Here we are: summertime, swimsuit time, and it’s hard to let go of judgmental thoughts of my body.
I remember the first time being worried about wearing a swimsuit. I was at a youth activity (maybe I was 14?) at a pool about an hour away from home. For some reason I didn’t have a suit, so my mom gave me money to rent one. Yikes a rental suit.
It was a one piece with huge cut outs on the sides and I felt super self conscious wearing it.
I’ve always been very physically active so I’m guessing I looked fine. I don’t have the wherewithal to make that judgment looking back and that’s ok. I did struggle with acne -seems like I did forever (obviously that’s not a fact) so I had judgements about my face.

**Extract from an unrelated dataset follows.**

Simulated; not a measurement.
{"formula": "CsPb2MnBr8", "space_group": "P-1", "property": "relaxed structure and formation energy", "method": {"name": "r²SCAN+U+rVV10 (U = 1.7 eV on Mn)", "program": "dft", "known_error": "On oxides and halides with a U in our tests, it missed measured formation enthalpies by 0.03 eV per atom and volumes by 2% on average. Its competing phases and elements may have used any of our builds. Put on one zero, their energies agreed within 0.13 meV per atom in nine of ten, but about one magnetic run in fifty ended in another state."}, "notes": ["The values with spin–orbit coupling rest on a further run, with no atom moved and the spins started along c. All the others leave it out. In our tests on four compounds of Pb, formation energies lay 0.12 eV per atom below measured enthalpies on average without the coupling, and 0.03 below with it.", "The hull is built from a list of measured and predicted phases of these elements, in the same method. Most of those were relaxed by a learned potential and then loosely by DFT, which in a few left the potential's cell as it was.", "The energies of the metals with a U, and of O₂, F₂ and Cl₂, each have a shift that is fitted to measured formation enthalpies.", "The states at the Fermi level are averaged over about 0.1 eV.", "A label such as Br1 counts that element's sites, in the structure's order.", "The formation energy is relative to bcc Cs, fcc Pb, Mn's fitted energy and solid Br₂.", "Our list of phases has no other structure of this formula, so none was compared.", "r²SCAN+U+rVV10 can choose the wrong magnetic order, or give one to a crystal that really has none."], "caution": "Some of these results are doubtful; see the notes after them.", "values": {"formation_energy_eV_per_atom": -1.167, "energy_above_hull_meV_per_atom": 46, "band_gap_eV": 0.0, "states_at_fermi_level_per_eV_per_atom": 0.17, "unenhanced_sommerfeld_coefficient_mJ_per_K2_per_mol_of_atoms": 0.4, "density_g_per_cm3": 5.21, "volume_Å3_per_atom": 32.99, "magnetic_order": "ferromagnetic", "kind_of_order_is_decided_in_this_method": false, "net_moment_μB_per_formula_unit": 4.0, "formation_energy_with_spin_orbit_eV_per_atom": -1.119, "band_gap_with_spin_orbit_eV": 0.0, "states_at_fermi_level_with_spin_orbit_per_eV_per_atom": 0.17, "dimensions_of_bonding": 3, "is_polar": false, "nearest_neighbours_Å": {"Mn–Br": 2.55, "Pb–Br": 2.9, "Cs–Br": 3.65}, "neighbours": {"Cs": "12 Br at 3.65 to 4.06 Å", "Pb": "7 Br at 2.90 to 3.35 Å", "Mn": "6 Br (2 at 2.55, 2 at 2.58 and 2 at 2.61 Å) [MnBr₆ octahedron]", "Br1": "1 Mn at 2.61 Å, 1 Pb at 3.06 Å (Mn–Br–Pb 86°) and 2 Cs at 3.74 and 4.06 Å", "Br2 and Br3": "1 Mn at 2.55 to 2.58 Å, 2 Pb at 3.17 to 3.35 Å and 1 Cs at 3.65 to 3.83 Å", "Br4": "2 Pb at 2.90 and 2.95 Å (98° apart) and 2 Cs at 3.92 Å"}, "shortest_distances_of_other_pairs_Å": {"Pb–Mn": 3.87}, "lowest_mixture_of_other_formulas": [{"formula": "PbBr2", "space_group": "Pnma", "share_of_atoms": 0.5, "formation_energy_eV_per_atom": -1.055, "structure_is_from": "the Materials Project"}, {"formula": "CsMnBr3", "space_group": "P6_3/mmc", "share_of_atoms": 0.278, "formation_energy_eV_per_atom": -1.643, "structure_is_from": "the Materials Project"}, {"formula": "CsBr4", "space_group": "P2_1/c", "share_of_atoms": 0.139, "formation_energy_eV_per_atom": -0.894, "structure_is_by_analogy": true}, {"formula": "MnBr2", "space_group": "P-3m1", "share_of_atoms": 0.083, "formation_energy_eV_per_atom": -1.259, "structure_is_from": "the Materials Project"}], "energy_above_that_mixture_meV_per_atom": 46}, "structure": {"cell": {"a": 7.012, "b": 7.069, "c": 8.407, "alpha": 72.07, "beta": 87.49, "gamma": 87.43}, "sites": [["Cs", "1a", 0, 0, 0], ["Pb", "2i", 0.4566, 0.5151, 0.7378], ["Mn", "1g", 0, 0.5, 0.5], ["Br", "2i", 0.0238, 0.5497, 0.7938], ["Br", "2i", 0.2626, 0.2226, 0.578], ["Br", "2i", 0.2482, 0.766, 0.3874], ["Br", "2i", 0.4863, 0.2154, 0.0625]], "relaxed_in": "r²SCAN+U+rVV10 (U = 1.7 eV on Mn)", "before_relaxation": {"source": "a calculated one from the Alexandria database", "space_group": "P-1", "cell": {"a": 7.2, "b": 7.57, "c": 8.499, "alpha": 73.02, "beta": 89.7, "gamma": 89.83}, "sites": [["Cs", "1a", 0, 0, 0], ["Pb", "2i", 0.4553, 0.5107, 0.7404], ["Mn", "1g", 0, 0.5, 0.5], ["Br", "2i", 0.0417, 0.5368, 0.7921], ["Br", "2i", 0.2485, 0.2483, 0.5669], ["Br", "2i", 0.2516, 0.7428, 0.3922], ["Br", "2i", 0.4844, 0.2256, 0.058]]}}, "notes_on_the_results": {"notes": ["DFT reaches this structure both by itself and after a learned potential has taken the relaxation's first steps. No distortion of lower symmetry was looked for, except any that an order of spins or orbitals brings, so the crystal may be unstable against one.", "Through its 7 Br, Pb shares faces with 1 Pb and 1 Mn, and edges with 1 Pb and 1 Mn. Through its 6 Br, Mn shares faces with 2 Pb, and edges with 2 Pb. That count leaves out Cs.", "The magnetic order is undecided, since the lowest states are too close to rank with confidence.", "Occupations of the d shells' natural orbitals, out of 1 for each spin, with U = 1.7 eV on Mn: Mn, majority 1.00 × 3, 0.91, 0.88 and minority 0.17, 0.16, 0.04 × 3.", "The electrons with a U may settle in several states, and this is the lowest that a search found in this cell.", "Its Fermi level lies about 0.4 eV below a gap of about 2.7 eV, with 1 hole between them for every 12 atoms.", "The crystal comes out as a metal with its U, which suits insulators: a U favours moments, and an order of charges or orbitals that would open a gap can be missed."]}, "run_times": {"relaxation_and_ground_state": ["The learned potential PET-OMat, first guess at the structure, which DFT may not use (12 atoms): 10 s on 4 vCPUs (AMD EPYC).", "r²SCAN+U+rVV10 single point, 25 runs (spin-polarised): from 6 s (12 atoms, 24 k-points) to 99 s (24 atoms, 120 k-points) on 16 vCPUs, summing to 11 min.", "r²SCAN+U+rVV10 single point, 2 runs (12 atoms, 18 k-points, spin-polarised, light settings): 12 s each on 4 vCPUs.", "r²SCAN+U+rVV10 search for the lowest filling of the orbitals, 3 runs (12 atoms, 8 k-points, spin-polarised, light settings): 25 to 43 s each on 4 vCPUs (Intel Xeon), summing to 97 s.", "r²SCAN+U+rVV10 relaxation, 4 runs (12 atoms, spin-polarised): from 19 s (48 k-points, 2 steps) to 94 s (96 k-points, 10 steps) on 16 vCPUs (Intel Xeon), summing to 3.4 min.", "r²SCAN+U+rVV10 single point (24 atoms, 36 k-points, spin-polarised, light settings): 46 s on 16 vCPUs (Intel Xeon).", "r²SCAN+U+rVV10 single point with band energies, 3 runs (12 atoms, 240 k-points, spin-polarised): from 39 s (bands at 15 k-points) to 2.1 min (bands at 59 k-points) on 16 vCPUs (Intel Xeon), summing to 3.6 min.", "r²SCAN+U+rVV10 single point with density of states (12 atoms, 48 k-points, 384-point k-mesh for the density of states, spin-polarised): 21 s on 16 vCPUs (Intel Xeon).", "r²SCAN+U+rVV10+SOC single point with density of states (12 atoms, 48 k-points, 384-point k-mesh for the density of states): 59 s on 16 vCPUs (AMD EPYC).", "Together these used 5.4 vCPU-hours."]}}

Every summer I try to find a swimsuit I can feel comfortable and try not to judge my body. I play in the pool with my grandkids, I play in the ocean, I play in the lake, I play in the sprinklers. I love the water-I wear lots of sunscreen because the rosacea on my face doesn’t like the sun but I love the water.

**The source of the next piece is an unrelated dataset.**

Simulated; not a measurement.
{"formula": "RhSi3P3", "space_group": "P2_1", "property": "large polarons", "method": {"name": "r²SCAN, by Fröhlich's model and Feynman's solution of it, from the band masses, the Born charges and the vibrations at Γ", "program": "dft", "known_error": "In our tests on six simple semiconductors and halides, the electrons' coupling lay within 20% of the value that follows from measurements in five (listed by Devreese, arXiv:cond-mat/0004497) and was half of it in CuCl (whose measured phonon we took from memory), and holes, edges of d or f bands and compounds of Pb, Bi or Po weren't tested."}, "notes": ["Masses are in electron masses, at the polar phonons' energy from each band edge, and α is the Fröhlich coupling. The model leaves out short-range forces, which can trap a carrier whatever its α.", "Here k is in the reciprocal vectors of the cell that is given.", "The remaining notes are on the crystal's structure and ground state.", "The gap in r²SCAN is typically 20 to 30% too narrow, by our tests."], "caution": "Some of these results are doubtful; see the notes after them.", "values": {"electron_frohlich_coupling": 0.153, "electron_polaron_binding_meV": 6.6, "electron_polaron_mass_m_e": 0.66, "hole_frohlich_coupling": 0.192, "hole_polaron_binding_meV": 8.2, "hole_polaron_mass_m_e": 0.99, "mean_longitudinal_polar_phonon_meV": 43}, "structure": {"cell": {"a": 6.065, "b": 5.865, "c": 13.061, "beta": 90.02}, "sites": [["Rh", "2a", 0.012, 0, 0.3795], ["Rh", "2a", 0.4849, 0.0705, 0.8796], ["Si", "2a", 0.0626, 0.531, 0.9299], ["Si", "2a", 0.0849, 0.3751, 0.4515], ["Si", "2a", 0.1604, 0.5019, 0.1821], ["Si", "2a", 0.3739, 0.9655, 0.715], ["Si", "2a", 0.3719, 0.9456, 0.4279], ["Si", "2a", 0.4683, 0.9487, 0.1727], ["P", "2a", 0.0305, 0.1123, 0.6747], ["P", "2a", 0.1133, 0.1436, 0.9267], ["P", "2a", 0.1304, 0.1136, 0.2111], ["P", "2a", 0.3589, 0.5785, 0.6814], ["P", "2a", 0.4034, 0.6869, 0.9476], ["P", "2a", 0.4386, 0.5535, 0.4301]], "relaxed_in": "r²SCAN", "starting_structure": "a guess, made by putting other elements into another crystal's structure, and relaxing or resizing it with learned potentials"}, "ground_state": {"method": "r²SCAN", "program": "dft", "energy_above_hull_meV_per_atom": 26, "magnetic_order": "none"}, "notes_on_the_results": {"notes": ["ε∞ is 14.94 and ε₀ is 17.6, and 1/ε∞ − 1/ε₀, as a mean over directions, is 0.00996. The longitudinal polar modes that screen most lie between 27 and 64 meV.", "Electrons, at a point near k = (0.4, 0.47, −0.03): the conductivity mass is 0.64, and α uses ⟨√m⟩² = 0.74. Summed over the polar modes, α is 0.15, and with a mean phonon of 43 meV the length √(ħ/2mω) is 11.0 Å. The polaron is bound by 6.6 meV, and its mass is 0.66. With the band's anisotropy, the coupling is taken to add to the polaron's mass as α = 0.18 would in a round band. By direction and band, the masses run from about 0.40 to 1.8 or more, so one mass stands for them only roughly. Another valley at a point near k = (0.3, 0, 0.34), 0.12 eV further from the gap, is left out.", "Holes, at a point near k = (0.03, 0.47, 0.14): the conductivity mass is 0.96, and α uses ⟨√m⟩² = 1.2, over 2 bands. Summed over the polar modes, α is 0.19, and with a mean phonon of 43 meV the length √(ħ/2mω) is 8.7 Å. The polaron is bound by 8.2 meV, and its mass is 0.99. With the band's anisotropy, the coupling is taken to add to the polaron's mass as α = 0.23 would in a round band. By direction and band, the masses run from about 0.26 to 5.1 or more, so one mass stands for them only roughly. Another valley at a point near k = (0.41, 0, −0.01), 0.07 eV further from the gap, is left out.", "With so narrow a calculated gap, ε∞ and a light band's mass can be far off, and the polarons' values with them.", "The remaining notes are on the crystal's structure and ground state.", "The crystal lies 26 meV per atom above another structure of this formula, one from our own calculations in space group Cm."]}, "run_times": {"this_property": ["r²SCAN DFPT Γ-point phonons, permittivity and Born charges with their ground state (28 atoms, 32 k-points, further k-points of its own for the field's response): 7.0 min on 16 vCPUs (Intel Xeon).", "r²SCAN single point with band energies, 7 runs (28 atoms, 24 k-points): from 13 s (bands at 20 k-points) to 77 s (bands at 393 k-points) on 16 vCPUs (Intel Xeon), summing to 3.9 min.", "r²SCAN single point with band energies, 3 runs (28 atoms, 24 k-points): from 26 s to 33 s (both of those: bands at 1 k-point) on 4 vCPUs (Intel Xeon), summing to 91 s.", "Together these used 3.0 vCPU-hours."]}}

The last couple of years I’ve purchased two piece suits to practice nonjudgment about my body; plus it’s easier to find separates that fit my top and bottom better.

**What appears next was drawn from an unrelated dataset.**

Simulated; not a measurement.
{"formula": "ScNpO3", "space_group": "Pnma", "property": "relaxed structure and formation energy", "method": {"name": "r²SCAN+U (U = 1 eV on Np)", "program": "dft", "known_error": "On 18 oxides and halides of Np and Pu in our tests, each left out of the fit of its elements' energies, it missed measured formation enthalpies by 0.04 eV per atom on average, but, partly against estimated enthalpies, it put some halides 0.05 to 0.27 too low."}, "notes": ["A learned potential took the relaxation's first steps, and DFT finished it. No distortion of lower symmetry was looked for, except any that an order of spins or orbitals brings, so the crystal may be unstable against one.", "The values with spin–orbit coupling rest on a further run, with no atom moved and the spins started along c. All the others leave it out.", "The hull is built from a list of measured and predicted phases of these elements, in the same method. Most of those were relaxed by a learned potential and then loosely by DFT, which in a few left the potential's cell as it was.", "The energies of the metals with a U, and of O₂, F₂ and Cl₂, each have a shift that is fitted to measured formation enthalpies.", "A label such as O1 counts that element's sites, in the structure's order.", "The formation energy is relative to hcp Sc (ferromagnetic in r²SCAN, unlike the real metal; the moments lower that metal by about 40 meV per Sc atom), Np's fitted energy and O₂'s fitted energy.", "Our list of phases has no other structure of this formula, so none was compared.", "The moments on neptunium are the spins alone, without the orbital moment, which opposes the spin and is usually as large or larger. The real moments on neptunium, and their order, may be quite different, or they may vanish.", "Neptunium has no stable isotope, so this crystal is radioactive.", "The formation energy isn't corrected for spin–orbit coupling.", "In our tests on NpO₂ and PuO₂, the gap in r²SCAN+U was 0.9 to 1.4 eV too narrow (against the measured gaps in McCleskey et al., J. Appl. Phys. 113, 013515, 2013).", "With spin–orbit coupling a gap in r²SCAN+U is usually too narrow, so it needn't be nearer the real one than the gap without.", "r²SCAN+U can choose the wrong magnetic order, or give one to a crystal that really has none."], "caution": "Some of these results are doubtful; see the notes after them.", "structure": {"cell": {"a": 5.823, "b": 8.013, "c": 5.588}, "sites": [["Sc", "4a", 0, 0, 0], ["Np", "4c", 0.053, 0.25, 0.4891], ["O", "4c", 0.4642, 0.25, 0.6034], ["O", "8d", 0.1945, 0.5521, 0.6925]], "relaxed_in": "r²SCAN+U (U = 1 eV on Np)", "before_relaxation": {"source": "a calculated one from the Open Quantum Materials Database", "space_group": "Pnma", "cell": {"a": 5.82, "b": 8.002, "c": 5.587}, "sites": [["Sc", "4a", 0, 0, 0], ["Np", "4c", 0.0541, 0.25, 0.4881], ["O", "4c", 0.4658, 0.25, 0.602], ["O", "8d", 0.1962, 0.5521, 0.6945]]}}, "values": {"formation_energy_eV_per_atom": -3.719, "energy_above_hull_meV_per_atom": 0, "band_gap_eV": 2.25, "gap_is_direct": false, "least_direct_gap_eV": 2.33, "density_g_per_cm3": 8.41, "volume_Å3_per_atom": 13.04, "magnetic_order": "antiferromagnetic", "kind_of_order_is_decided_in_this_method": true, "net_moment_μB_per_formula_unit": 0.0, "band_gap_with_spin_orbit_eV": 1.92, "dimensions_of_bonding": 3, "is_polar": false, "nearest_neighbours_Å": {"Sc–O": 2.1, "Np–O": 2.33}, "neighbours": {"Sc": "6 O (4 at 2.10 and 2 at 2.12 Å) [ScO₆ octahedron]", "Np": "8 O at 2.33 to 2.80 Å [1 more O at 3.35 Å]", "O1": "2 Sc at 2.10 Å (146° apart) and 2 Np at 2.33 and 2.48 Å", "O2": "2 Sc at 2.10 and 2.12 Å (146° apart) and 3 Np (1 at 2.37, 1 at 2.72 and 1 at 2.80 Å)"}, "shortest_distances_of_other_pairs_Å": {"Sc–Np": 3.28, "Np–Np": 3.95}, "lowest_mixture_of_other_formulas": [{"formula": "Sc2O3", "space_group": "Ia-3", "share_of_atoms": 0.5, "formation_energy_eV_per_atom": -3.946, "structure_is_from": "the Materials Project"}, {"formula": "Np2O3", "space_group": "Ia-3", "share_of_atoms": 0.5, "formation_energy_eV_per_atom": -3.405, "structure_is_by_analogy": true}], "energy_above_that_mixture_meV_per_atom": -44}, "notes_on_the_results": {"notes": ["Through its 6 O, Sc shares faces with 2 Np, edges with 4 Np, and corners with 6 Sc (Sc–O–Sc 146°) and 2 Np. Through its 8 O, Np shares faces with 2 Sc, edges with 4 Sc and 4 Np, and corners with 2 Sc and 6 Np.", "The relaxed crystal is itself among the listed phases, one from OQMD.", "Occupations of the f shells' natural orbitals, out of 1 for each spin, with U = 1 eV on Np: Np, majority 0.99 × 2, 0.98, 0.97, 0.04, 0.03 × 2 and minority 0.04, 0.03 × 2, 0.02 × 3, 0.01. These 5f orbitals are found without spin–orbit coupling, which would mix them, so the real states are combinations of them.", "The electrons with a U may settle in several states, and this is the lowest that a search found in this cell.", "The band gap is indirect, from the zone-boundary point k = (0.5, 0, 0) to Γ. The least direct gap lies at Γ. Here k is in the reciprocal axes of the conventional cell."]}, "run_times": {"relaxation_and_ground_state": ["The learned potential PET-OMat, first guess at the structure, which DFT may not use (20 atoms): 10 s on 4 vCPUs (Intel Xeon).", "r²SCAN+U single point, 11 runs (20 atoms, spin-polarised): from 42 s to 97 s (both of those: 24 k-points, light settings) on 4 vCPUs, summing to 12 min.", "r²SCAN+U single point, 11 runs (spin-polarised): from 23 s (40 atoms, 12 k-points, light settings) to 97 s (20 atoms, 150 k-points) on 16 vCPUs, summing to 8.6 min.", "r²SCAN+U search for the lowest filling of the orbitals, 2 runs (20 atoms, 12 k-points, spin-polarised, light settings): 52 to 90 s each on 4 vCPUs (Intel Xeon).", "r²SCAN+U relaxation (20 atoms, 36 k-points, spin-polarised, 7 steps): 78 s on 16 vCPUs (Intel Xeon).", "r²SCAN+U single point with band energies, 3 runs (20 atoms, 150 k-points, spin-polarised): from 65 s (bands at 7 k-points) to 3.5 min (bands at 72 k-points) on 16 vCPUs, summing to 6.6 min.", "r²SCAN+U single point with band energies (20 atoms, 24 k-points, bands at 13 k-points, spin-polarised): 2.5 min on 4 vCPUs (Intel Xeon).", "r²SCAN+U+SOC single point with band energies, 2 runs (20 atoms, 24 k-points): 2.3 min (bands at 13 k-points) and 18 min (with a search for the band edges over many further k-points) on 16 vCPUs.", "Together these used 11 vCPU-hours."]}}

Here’s another summer where I am triggered to judge my body as not good enough and I’m trying to be mindful of those old crazy thoughts (that are not facts) and in the moment to just enjoy the water. Just enjoy the water.
Here I am off Grand Cayman trying to hold a stingray
Here I am in Jamaica riding a horse in the ocean.
Here I am in Tulum Mexico in the prettiest water ever.
Yes I think it’s more important to enjoy.